Winter Wonderland

Jan 07, 2011 15:04




More snow is falling today. But it's what they call a "soft snow," most of it melting on the warmer city streets and sidewalks, with little accumulation.

But I was out in the blizzard two Sundays ago, and here's a shot from that early evening to prove it. I had a whole day of activities and culture planned with mudcub, who wisely decided to hightail it back to DC that morning, trying to beat the worst of the storm, since he still had a week's worth of moving work to attend to.

But there was still an extremely rare screening at the Museum of Modern Art that I wanted to see, Viktor und Viktoria, a 1933 comedy/musical from Weimar Germany that I wanted to see, which Blake Edwards adapted for his comedy decades later. (It was interesting to see the plot points that were almost identical -- the rain storm and cold, the fistfight in the working class bar, the scenes with "men" drinking and smoking cigars, which were pipes here, and the inspection at the end to find out if Viktor was actually a woman -- although there was no restaurant/cockroach scene.)

I was dumbfounded at the number of tourists out and about in the snowstorm that Sunday afternoon, but then I realized that half of them probably come from areas with snow, so they're used to being out it in, and the other half come from areas without snow, and for them it was a novelty, not only were they doing Christmas in New York, they were doing Christmas in New York in the snow.

Afterwards, the snow still coming down heavily, I holed up in MoMA's cafe (with some incredibly delicious lentil soup, foccacia drizzled with E.V.O.O., and a plate of cookies) with a window seat facing out, watching the storm and the garbage trucks, now outfitted with snowplows, battle the accumulation. I had tickets for us to see The Pee-Wee Herman Show that evening, and could have gone without him, but I knew I wouldn't enjoy it as much with mud missing from my side. Fortunately I had a couple of friends who were adventurous enough to come out in a blizzard to see a Broadway show, but I still had to get down to the theater eleven blocks away to give them the tickets.

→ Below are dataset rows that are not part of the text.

Br12 -0.00043 -0.00011 0.00163
Br13 -0.00123 -0.00101 0.00578
Br14 0.00201 0.00737 0.00891
Br15 0.00916 0.00249 0.00250
Br16 -0.00031 -0.00018 0.00031
Br17 -0.00919 -0.01220 -0.06262
Br18 0.00047 0.00160 0.00116
Ba1 0.00179 -0.00006 0.00068
Ba2 -0.00138 0.00048 -0.00090
Ba3 0.00420 -0.00293 0.00567
Ba4 -0.00595 0.01258 0.01181
Ba5 0.00251 0.00347 -0.00394

Br17 moved by -0.00271 -0.00317 -0.01441
Mg1 -0.00026 -0.00018 0.00183
Mg2 0.00051 -0.00283 -0.01069
Mg3 -0.00294 0.00079 -0.01321
Mg4 -0.00154 0.00081 0.00465
Br1 -0.00459 0.00357 0.00227
Br2 -0.00084 0.00007 -0.00337
Br3 0.00682 0.00793 -0.00762
Br4 0.00027 -0.00031 -0.00203
Br5 0.00158 -0.00132 -0.00144
Br6 0.00045 0.00023 -0.00326
Br7 0.00006 -0.00126 -0.00195
Br8 -0.00152 0.00007 0.00375
Br9 -0.00094 -0.00014 -0.00055
Br10 -0.00286 0.00026 0.00050
Br11 0.00107 0.00036 -0.00291
Br12 0.00002 -0.00093 0.00264
Br13 0.00058 0.00068 -0.00472
Br14 0.00102 -0.00803 -0.01195
Br15 -0.00726 -0.00297 -0.00135
Br16 -0.00075 -0.00014 -0.00240
Br17 0.01187 0.01244 0.06582
Br18 -0.00240 -0.00118 0.00314
Ba1 0.00110 0.00020 0.00809
Ba2 -0.00135 0.00040 0.00565
Ba3 -0.00443 0.00262 -0.00843
Ba4 0.00544 -0.01312 -0.01761
Ba5 0.00088 0.00198 -0.00487

Br18 moved by 0.01500 -0.00001 0.00000
Mg1 0.00015 0.00025 0.00052
Mg2 0.00843 -0.01161 -0.00525
Mg3 -0.00514 -0.00329 -0.00209
Mg4 -0.00169 0.00179 0.00248
Br1 -0.00136 0.00618 0.00218
Br2 -0.00076 0.00000 -0.00223
Br3 0.00351 -0.00383 0.00411
Br4 0.00023 -0.00026 -0.00114
Br5 0.00267 -0.00090 -0.00201
Br6 0.00058 0.00011 -0.00140
Br7 0.00010 -0.00132 -0.00090
Br8 0.00016 0.00254 0.00084
Br9 -0.00055 0.00036 0.00011
Br10 -0.00274 0.00012 0.00203
Br11 0.00049 0.00059 -0.00113
Br12 0.00026 -0.00107 0.00350
Br13 -0.00009 -0.00022 0.00013
Br14 0.01146 -0.00451 -0.00601
Br15 0.00029 -0.00085 -0.00001
Br16 -0.00054 -0.00028 -0.00136
Br17 0.01480 -0.00112 0.00053
Br18 -0.03490 0.00966 0.00505
Ba1 0.00150 0.00016 0.00494
Ba2 -0.00160 0.00022 0.00320
Ba3 0.00087 -0.00009 -0.00080
Ba4 -0.00043 -0.00005 -0.00303
Ba5 0.00431 0.00742 -0.00226

Br18 moved by -0.01500 0.00001 0.00000
Mg1 0.00048 0.00046 0.00031
Mg2 -0.00746 0.00803 0.00083
Mg3 0.00543 0.00198 -0.00400
Mg4 -0.00163 0.00085 0.00013
Br1 -0.00065 -0.00619 0.00104
Br2 -0.00060 -0.00008 -0.00160
Br3 -0.00293 0.00290 -0.00060
Br4 0.00057 -0.00033 -0.00029
Br5 0.00075 -0.00182 0.00239
Br6 0.00020 0.00082 -0.00118
Br7 -0.00031 -0.00147 -0.00023
Br8 -0.00071 -0.00013 0.00100
Br9 -0.00112 -0.00019 0.00097
Br10 -0.00220 0.00037 0.00199
Br11 0.00036 0.00082 -0.00064
Br12 -0.00067 0.00000 0.00079
Br13 -0.00054 -0.00011 0.00078
Br14 -0.00818 0.00396 0.00309
Br15 0.00149 0.00030 0.00110
Br16 -0.00052 -0.00004 -0.00073
Br17 -0.01277 0.00211 0.00202
Br18 0.03272 -0.00974 -0.00074
Ba1 0.00139 -0.00002 0.00383
Ba2 -0.00113 0.00066 0.00155
Ba3 -0.00133 -0.00001 -0.00205
Ba4 0.00024 -0.00112 -0.00321
Ba5 -0.00089 -0.00201 -0.00656

Br18 moved by 0.00008 0.01500 -0.00001
Mg1 0.00038 0.00050 0.00087
Mg2 -0.00718 0.01835 0.00223
Mg3 -0.00206 0.00334 -0.00124
Mg4 -0.00183 0.00241 0.00045
Br1 0.00292 0.01570 0.00057
Br2 -0.00067 0.00005 -0.00174
Br3 -0.00333 0.00480 -0.00173
Br4 0.00037 -0.00040 -0.00069
Br5 0.00231 -0.00191 -0.00153
Br6 0.00082 0.00091 -0.00029
Br7 0.00001 -0.00176 -0.00023
Br8 0.00090 0.00467 0.00008
Br9 -0.00091 0.00058 0.00042
Br10 -0.00305 0.00004 0.00298
Br11 0.00052 0.00100 -0.00064
Br12 -0.00119 0.00028 0.00032
Br13 -0.00028 -0.00061 0.00061
Br14 -0.00121 -0.00073 0.00068
Br15 0.00031 0.00248 0.00668
Br16 -0.00052 -0.00038 -0.00097
Br17 0.00082 0.00006 0.00276
Br18 0.00904 -0.05770 -0.01247
Ba1 0.00141 0.00027 0.00373
Ba2 -0.00154 0.00013 0.00242
Ba3 -0.00057 0.00235 0.00004
Ba4 -0.00107 -0.00201 -0.00414
Ba5 0.00561 0.00760 0.00084

Br18 moved by -0.00008 -0.01500 0.00001
Mg1 0.00025 0.00021 -0.00004
Mg2 0.00724 -0.02058 -0.00629
Mg3 0.00227 -0.00468 -0.00483
Mg4 -0.00149 0.00022 0.00213
Br1 -0.00473 -0.01536 0.00262
Br2 -0.00069 -0.00014 -0.00209
Br3 0.00384 -0.00578 0.00523
Br4 0.00042 -0.00019 -0.00074
Br5 0.00111 -0.00081 0.00194
Br6 -0.00005 0.00002 -0.00231
Br7 -0.00022 -0.00103 -0.00090
Br8 -0.00149 -0.00231 0.00180
Br9 -0.00075 -0.00040 0.00066
Br10 -0.00187 0.00046 0.00103
Br11 0.00033 0.00042 -0.00113
Br12 0.00078 -0.00134 0.00399
Br13 -0.00035 0.00029 0.00030
Br14 0.00425 0.00038 -0.00342
Br15 0.00144 -0.00301 -0.00550
Br16 -0.00053 0.00006 -0.00113
Br17 0.00131 0.00076 -0.00040
Br18 -0.00993 0.05638 0.01667
Ba1 0.00148 -0.00012 0.00505
Ba2 -0.00119 0.00076 0.00233
Ba3 0.00014 -0.00249 -0.00294
Ba4 0.00088 0.00087 -0.00209
Ba5 -0.00243 -0.00259 -0.00996

Br18 moved by 0.00271 0.00317 0.01441
Mg1 0.00050 0.00024 -0.00137
Mg2 -0.00181 0.00266 0.00472
Mg3 0.00138 0.00152 0.00194
Mg4 -0.00142 0.00117 -0.00045
Br1 -0.00017 0.00363 -0.00140
Br2 -0.00045 0.00001 -0.00081
Br3 0.00264 -0.00160 0.00086
Br4 0.00059 -0.00032 0.00060
Br5 0.00047 -0.00229 0.00273
Br6 0.00059 0.00075 0.00017
Br7 -0.00014 -0.00160 0.00036
Br8 -0.00002 0.00144 -0.00100
Br9 -0.00105 -0.00032 0.00171
Br10 -0.00282 0.00010 0.00322
Br11 0.00026 0.00071 0.00041
Br12 0.00114 -0.00191 0.00439
Br13 -0.00079 -0.00007 0.00147
Br14 -0.00224 0.00109 -0.00009
Br15 0.00010 0.00550 0.00765
Br16 -0.00039 -0.00020 0.00002
Br17 0.00052 0.00199 0.00052
Br18 -0.00209 -0.02399 -0.02726
Ba1 0.00140 0.00002 0.00170
Ba2 -0.00124 0.00062 -0.00032
Ba3 0.00009 0.00186 -0.00024
Ba4 -0.00087 -0.00135 -0.00313
Ba5 0.00583 0.01033 0.00362

Br18 moved by -0.00271 -0.00317 -0.01441
Mg1 0.00014 0.00047 0.00220
Mg2 0.00270 -0.00648 -0.00929
Mg3 -0.00128 -0.00297 -0.00796
Mg4 -0.00191 0.00146 0.00304
Br1 -0.00179 -0.00374 0.00459
Br2 -0.00090 -0.00010 -0.00301
Br3 -0.00207 0.00058 0.00271
Br4 0.00021 -0.00027 -0.00203
Br5 0.00297 -0.00041 -0.00235
Br6 0.00019 0.00018 -0.00275
Br7 -0.00008 -0.00119 -0.00150
Br8 -0.00053 0.00097 0.00284
Br9 -0.00062 0.00048 -0.00063
Br10 -0.00212 0.00040 0.00081
Br11 0.00059 0.00070 -0.00218
Br12 -0.00153 0.00081 -0.00007
Br13 0.00016 -0.00025 -0.00055
Br14 0.00532 -0.00149 -0.00264
Br15 0.00162 -0.00588 -0.00636
Br16 -0.00067 -0.00011 -0.00211
Br17 0.00162 -0.00112 0.00183
Br18 0.00051 0.02471 0.03146
Ba1 0.00149 0.00013 0.00708
Ba2 -0.00149 0.00027 0.00507
Ba3 -0.00060 -0.00201 -0.00250
Ba4 0.00068 0.00020 -0.00307
Ba5 -0.00261 -0.00533 -0.01264

Ba1 moved by 0.01500 -0.00001 0.00000
Mg1 -0.00471 -0.00157 -0.00051
Mg2 0.00033 -0.00196 -0.00241
Mg3 0.00046 -0.00078 -0.00274
Mg4 0.00668 0.00018 0.00242
Br1 -0.00088 0.00005 0.00142
Br2 0.00241 -0.00375 -0.00083
Br3 0.00032 -0.00059 0.00234
Br4 0.00593 0.00289 0.00269
Br5 0.00116 -0.00181 -0.00038
Br6 0.00598 0.00585 -0.00712
Br7 0.00081 -0.00595 -0.00616
Br8 -0.00027 0.00128 0.00086
Br9 -0.00110 0.00004 0.00079
Br10 0.00350 -0.00254 0.00888
Br11 0.00285 -0.00253 0.00168
Br12 0.00056 -0.00038 0.00149
Br13 0.00238 -0.00076 -0.00256
Br14 0.00074 -0.00008 -0.00109
Br15 0.00070 -0.00023 0.00030
Br16 0.00993 0.00459 -0.00284
Br17 0.00094 0.00034 0.00159
Br18 -0.00087 0.00017 0.00208
Ba1 -0.04080 0.00125 0.00610
Ba2 0.00357 0.00327 0.00256
Ba3 0.00168 -0.00035 -0.00067
Ba4 -0.00125 0.00085 -0.00337
Ba5 -0.00105 0.00251 -0.00452

Ba1 moved by -0.01500 0.00001 0.00000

So here's a view of Sixth Avenue as I trudged along. Shortly after I put my camera away, along came a group of gonzo pedicab drivers racing up the Avenue on their taxi trikes and whooping it up in the storm, but I couldn't grab my camera fast enough to document this surreal scene. Once I passed on the tickets to my friends at the box office, I took the subway home, where the blizzard increased to blackout conditions -- I couldn't see the bright lights from other buildings outside my windows -- and curled up with a pipe and the internet.